A 4-DOF dynamic model for ball bearing with multiple defects on raceways

Abstract

Localized defects in ball bearing components would cause additional vibration and it is imperative to reveal the vibration mechanism. The relationship between fault characteristic frequency (fBPFI and fBPFO) and multiple defect parameters of ball bearing were given in this paper. Considering elastohydrodynamic lubrication (EHL), radial clearance, time-varying displacement and excitation force generated from multiple defects, a 4 degree-of-freedom (DOF) dynamic model for ball bearing with multiple defects on inner or outer raceway was established, and the model has been verified by experiments. Vibration signals of ball bearing with different defects parameters were simulated, the effects of the angle between two defects ( θIAD and θOAD), the number of defects ( NDI and NDO) and the location of defects on outer raceway on dynamic response were studied.
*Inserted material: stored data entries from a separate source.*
1. CuRhO2 (P63/mmc): M05-2X calculated smallest direct gap 6.638 eV
2. MgAu2ZnIn (P3m1, #156): optB88-vdW density of states within about 0.2 eV of the Fermi level 0.258 states/eV per atom
3. PNO2F6 (Cmmm, #65), at p = 1 GPa: rVV10 lowest optical phonon at the zone centre (negative if imaginary) 15.45 cm⁻¹
4. Zr2CuZn (P4/mmm, #123): mBEEF volume 17.8 Å³ per atom
5. chalcopyrite CuBSe2, -4.5% [001] uniaxial strain, lateral dimensions fixed: DFT-HSE06 calculated smallest direct gap 2.074 eV, energy relative to the unstrained cell 15.21 meV/atom, uniaxial stress, positive in tension -6.371 GPa
6. Na2TeBr4I2 (I4/m, #87): DFT-PBEsol (remark: without LO-TO splitting) top optical phonon 170 cm⁻¹
7. RbYIn2Br6 (R3, #146): SevenNet-0 (machine-learned potential) shear modulus (Hill average) 2.36 GPa, Young's modulus (Hill average) 6.62 GPa, elastic constant C11 18.99 GPa, elastic constant C12 15.66 GPa, elastic constant C13 8.39 GPa, elastic constant C33 11.31 GPa
8. ordered CsPbICl1.5Br0.5 (Amm2, #38): BEEF-vdW (remark: doubtful: the cell and its end members may not have kept one structure) energy of mixing from Cs2Pb2Cl5Br and Cs2Pb2I5Br in the Amm2 structure 5.979 meV/atom
9. AgZn2InSe4 (I-42m, #121): DFT-r2SCAN volume 25.3 Å³ per atom
10. ordered In0.8Ga0.2P0.8Sb0.2 (Imm2, #44), at p = 6 GPa: DFT-PBEsol lowest optical phonon at the zone centre (negative if imaginary) 16.29 cm⁻¹
11. NbRhAl2 (P4/mmm, #123): DFT-PBEsol energy of formation -0.69 eV per atom
12. Zn2Y2Cu2As3P (Cm), -2% biaxial strain in the (001) plane: r2SCANh+SOC volume 18.6 Å³ per atom
13. BaCu2InSn (I-4m2, #119): DFT-r2SCAN resistivity from phonons at 300 K (in the basal plane) 17.82 μΩ cm, resistivity from phonons at 300 K (along c) 42.37 μΩ cm, electron-phonon coupling constant λ 0.499, electrons' mean free path at 300 K 6.740 nm
14. CsTl2NbTe4 (I-42m, #121): DFT (LDA) (remark: doubtful) mean electron mass 0.90 electron masses
15. Zr6Zn2P (P-62m): DFT-HSE06 energy of formation -0.52 eV per atom
16. CdBe4Te5 (I-4m2, #119): mBEEF (remark: doubtful: it includes the strain energy of another functional's geometry) energy of formation -0.46 eV per atom
17. LaPdMnGe2 (I-4m2), -1% biaxial strain in the (110) plane: DFT-PBEsol (remark: without LO-TO splitting) top optical phonon 239 cm⁻¹
18. K2ThPbSeS3 (Pm, #6): rev-vdW-DF2 hole mass (harmonic mean over directions) 0.657 m_e
19. GaS (gallium(II) sulfide) (R-3m, #166), -1% uniaxial strain parallel to [0001]: HSE06+D3(BJ) calculated smallest direct gap 2.546 eV [observed: GaS (3-layer polytype, R-3m): band gap 2.55 eV (film, room-temperature photoluminescence)]
20. HgGa2Se4 (mercury gallium selenide) (P-42m, #111): PET-OMat-S (machine-learned potential) energy of formation -0.48 eV per atom
21. CuNiSi4 (R-3m, #166): DFT-PBEsol volume 13.8 Å³ per atom
22. ordered Mg0.4Zn0.6S (I4/mmm, #139): DFT-r2SCAN energy of formation -1.08 eV per atom
23. TiCoSi (P4/nmm, #129), at p = 10 GPa: BEEF-vdW lowest optical phonon at the zone centre (negative if imaginary) 172.8 cm⁻¹
24. BaCuGa2 (R-3m, #166): DFT-HSE06 calculated band gap 0.00 eV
When Ta_W (site 1 of 2) in Ti₃W₃Ir₂ (space group No. 25) (8.33% Ta) is calculated with DFT-PBEsol, the density of states within about 0.4 eV of the Fermi level is 0.710 states/eV per atom.
When TiC (space group No. 194) is calculated with DFT-r2SCAN, the density of states within about 0.4 eV of the Fermi level is 0.118 states/eV per atom.
We ran DFT-PBEsol on a neutral Hf vacancy in HfTi3C2N2 (space group Pmm2) (32-atom cell) and found that its density of states within about 0.4 eV of the Fermi level is 0.218 states/eV per atom.
We ran DFT-PBE on Nb₃TiN₄ (space group No. 187) and found that its density of states within about 0.4 eV of the Fermi level is 0.364 states/eV per atom.
When Sb_Si in orthorhombic PtSi (25% Sb) is calculated with DFT (LDA), the density of states within about 0.4 eV of the Fermi level is 0.303 states/eV per atom.
We ran SCAN on Ga substituting for Si (site 5 of 5) in Si5C3Ge2 (space group Cm) (20% Ga) and found that its density of states within about 0.4 eV of the Fermi level is 0.099 states/eV per atom.
When neutral V_Mo in WMoN₂ (space group No. 194) (32-atom cell) is calculated with DFT-PBEsol (remark: doubtful: the average over energy may be far from the value at the Fermi level itself, and can even change the other way), the density of states within about 0.4 eV of the Fermi level is 0.362 states/eV per atom.
We ran PBE+D3 on AuBe5-type LuCu₅ and found that its density of states within about 0.4 eV of the Fermi level is 0.485 states/eV per atom.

Simulation summary

compound & symmetry & method & result \\
\hline
Co2ZnGe2 & Pmmn & DFT-HSE06 & calculated band-gap energy 0.00 eV \\
monoclinic PtAu₂Sn₄ intermetallic & C2/m, no. 12 & DFT-r2SCAN & imaginary part of the interband dielectric function at 3 eV 13; imaginary part of the interband dielectric function at 5 eV 5.5 \\
tetragonal chromium antimonate & I4₁md, no. 109 & r2SCAN+U & in-plane (ab) electron effective mass 0.42 m0; electron m* (∥ c) 0.35 m0 \\
monoclinic NaFe₂Mo₂O₈(OH)·H₂O & Cm, no. 8 & DFT-HSE06 & calculated band-gap energy 2.71 eV \\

Calculated properties

compound & system & method & remark & total in-plane IR intensity per cell (both components added) [km/mol] \\
\hline
clean Si(001)-2×1 & band of the symmetric C-H stretch of CH3 bonded to Si (one mode per cell) at the reacting site after the step SiH3CH3(g) → SiH2CH3* + H* (at the two atoms of one dimer (bare Si and bare Si)), 2.4 nm² cell & DFT-PBEsol & not checked against measurements; the product may have lower forms; rough, from few k-points & 3.4 \\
Calculated properties

rock-salt YN (space group Fm-3m), -1.5% uniaxial strain along [001] / PET-OMAD-S (machine-learned potential) / ΔE vs. the undeformed cell 3.295 meV atom⁻¹ / applied uniaxial stress (σ > 0 for tension) -5.035 GPa
CdAg2GeSe3Te (space group Cm), -0.8% biaxial strain in the (010) plane / vdW-DF2 / theoretical energy band gap 0.0 eV
CuGeAsTe (space group R3m), on the lattice of CuSiAsTe / DFT-r2SCAN (remark: without LO-TO splitting) / top zone-centre optical mode 262 cm⁻¹
zinc-blende BeS (space group F-43m), +1% uniaxial strain along [001] / DFT-r2SCAN / ρ 2.348 g/cc / average nearest-neighbor distance 2.113 Å / min. S–1NN distance 2.113 Å / longest S–neighbour distance in the first coordination sphere 2.113 Å / mean lateral strain ε_lat -0.276 % [expt.: unstrained BeS (ZnS type, F-43m): density 2.36 g/cm³]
[LAK on r2SCAN geometries] amorphous InGaZnO4, In atom (with a share of the trapped electrons; neighbours O at 2.13, 2.16, 2.26, 2.34 and 2.47 Å; nearest metal In at 2.96 Å; 3.86 Å from the defect) at an O vacancy holding one H (charge -1; as H on metal; the missing O was bonded to 3 In; nearest metals In at 1.9 Å, In at 2.0 Å, In at 2.2 Å, Zn at 3.0 Å and In at 3.1 Å) (remark: such values missed their lab check, which had only other elements; a learned potential made the glass; it may ionize in a larger cell; metals trap two of the electrons, and in HSE06 such forms are almost never as stable as charge +1): ¹¹⁵In NQCC (C_Q) = -221 MHz, electric field gradient asymmetry parameter = 0.74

{"compound": "Mn_Al at the Σ3 (111)[1-10] STGB in CsCl-type RuAl", "system": "solute concentration at the boundary of 1 atom/0.62 nm²", "method": "GGA-PBEsol", "remark": "not checked against measurements", "segregation energy from a substitutional site in bulk RuAl (negative if bound) (most stable site) [eV]": 0.05}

{"formula": "Ag2ZnSiS4", "sg": "Pc", "case": "biaxially strained by -1.5% in the (010) plane", "xc": "r2SCAN", "strain energy [meV atom⁻¹]": 2.764, "avg. in-plane stress (+ = tension) [GPa]": -1.420}
{"formula": "Cs2PbCl2At2", "sg": "I4/mmm", "case": "uniaxial [110] strain of -1%", "xc": "LDA", "strain energy [meV atom⁻¹]": 0.342, "axial stress under uniaxial loading (tensile positive) [GPa]": -0.267}
{"formula": "CuC2N3", "sg": "Cmcm", "case": "biaxially strained by -1% in the (001) plane", "xc": "rVV10", "strain energy [meV atom⁻¹]": 0.266, "avg. in-plane stress (+ = tension) [GPa]": -0.325}
{"formula": "wurtzite ZnO", "sg": "P63mc", "case": "-1% uniaxial strain along [11-20]", "xc": "PBEsol", "strain energy [meV atom⁻¹]": 0.427, "axial stress under uniaxial loading (tensile positive) [GPa]": -1.158}
{"formula": "HP-Bi2O3", "case": "biaxially strained by +0.8% in the (10-10) plane", "xc": "PBEsol", "strain energy [meV atom⁻¹]": 0.624, "avg. in-plane stress (+ = tension) [GPa]": 0.793}
{"formula": "ZrSe2", "sg": "R-3m", "case": "+1.5% (0001) biaxial strain, out-of-plane dimension fixed", "xc": "rev-vdW-DF2", "strain energy [meV atom⁻¹]": 4.382, "avg. in-plane stress (+ = tension) [GPa]": 1.818}
{"formula": "1T-TiS2", "sg": "P-3m1", "case": "applied [11-20]–[1-100] shear of +2.25%", "xc": "HSE06+D3(BJ)", "strain energy [meV atom⁻¹]": 2.027, "shear stress component [GPa]": 1.606}
{"formula": "Mg3BN3", "sg": "P4/mmm", "case": "biaxially strained by +0.8% in the (001) plane", "xc": "r2SCAN", "strain energy [meV atom⁻¹]": 1.090, "avg. in-plane stress (+ = tension) [GPa]": 2.272}
{"formula": "wurtzite AlP", "sg": "P6_3mc", "case": "+2% (0001) biaxial strain, out-of-plane dimension fixed", "xc": "PET-OMat-S (machine-learned potential)", "strain energy [meV atom⁻¹]": 10.34, "avg. in-plane stress (+ = tension) [GPa]": 3.790}
{"formula": "Bi5SbWO12", "sg": "P1", "case": "+4.5% (010) biaxial strain, out-of-plane dimension fixed", "xc": "r2SCAN", "strain energy [meV atom⁻¹]": 20.66, "avg. in-plane stress (+ = tension) [GPa]": 3.848}
{"formula": "rhombohedral Al4C3", "case": "uniaxial [1-100] strain of -1.5%", "xc": "r2SCAN", "strain energy [meV atom⁻¹]": 2.490, "axial stress under uniaxial loading (tensile positive) [GPa]": -4.701}
{"formula": "ordered Rb0.5K0.5LiSe", "sg": "P4mm", "case": "biaxially strained by +3% in the (110) plane", "xc": "MACE-MPA-0 (machine-learned potential)", "strain energy [meV atom⁻¹]": 6.364, "avg. in-plane stress (+ = tension) [GPa]": 1.237}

DFT results

Formula & System & Theory & Remark & Result \\
\hline
amorphous SiO2 with 4.1 OH/nm² & tetrakis(dimethylamido)hafnium adsorbed on a full inhibitor layer of dichlorodimethylsilane (bound by SiMe2Cl2 + H* → SiC2H6Cl* + HCl; 2.8 per nm²), less one molecule per cell,, 1.45 nm² cell, gas at 10 Pa & transition-state theory on rev-vdW-DF2//r2SCAN+rVV10 & not checked against measurements; one patch of a glass that a learned potential made; the slab has a lower form; with estimated vibrations & log10 of the equilibrium fractional coverage by the intact molecule, ignoring reactions (250 °C) -9.3 \\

Comparing simulated signals with experimental results, it is shown that more impulses of acceleration signals are generated by multiple defects than that by single defect, meanwhile time delay due to two defects on raceways could also be found, fault characteristic frequency and their harmonics frequencies appeared in the envelope spectrums. Harmonics frequencies of fBPFI are modulated mainly by 2 fs instead of fs in frequency domain for multiple defects on inner raceway. The amplitudes of fBPFO and fBPFI change as Fourier curve when θOAD and θIAD varied within a certain range, and a series of Fourier function are given to describe the mathematic relationship.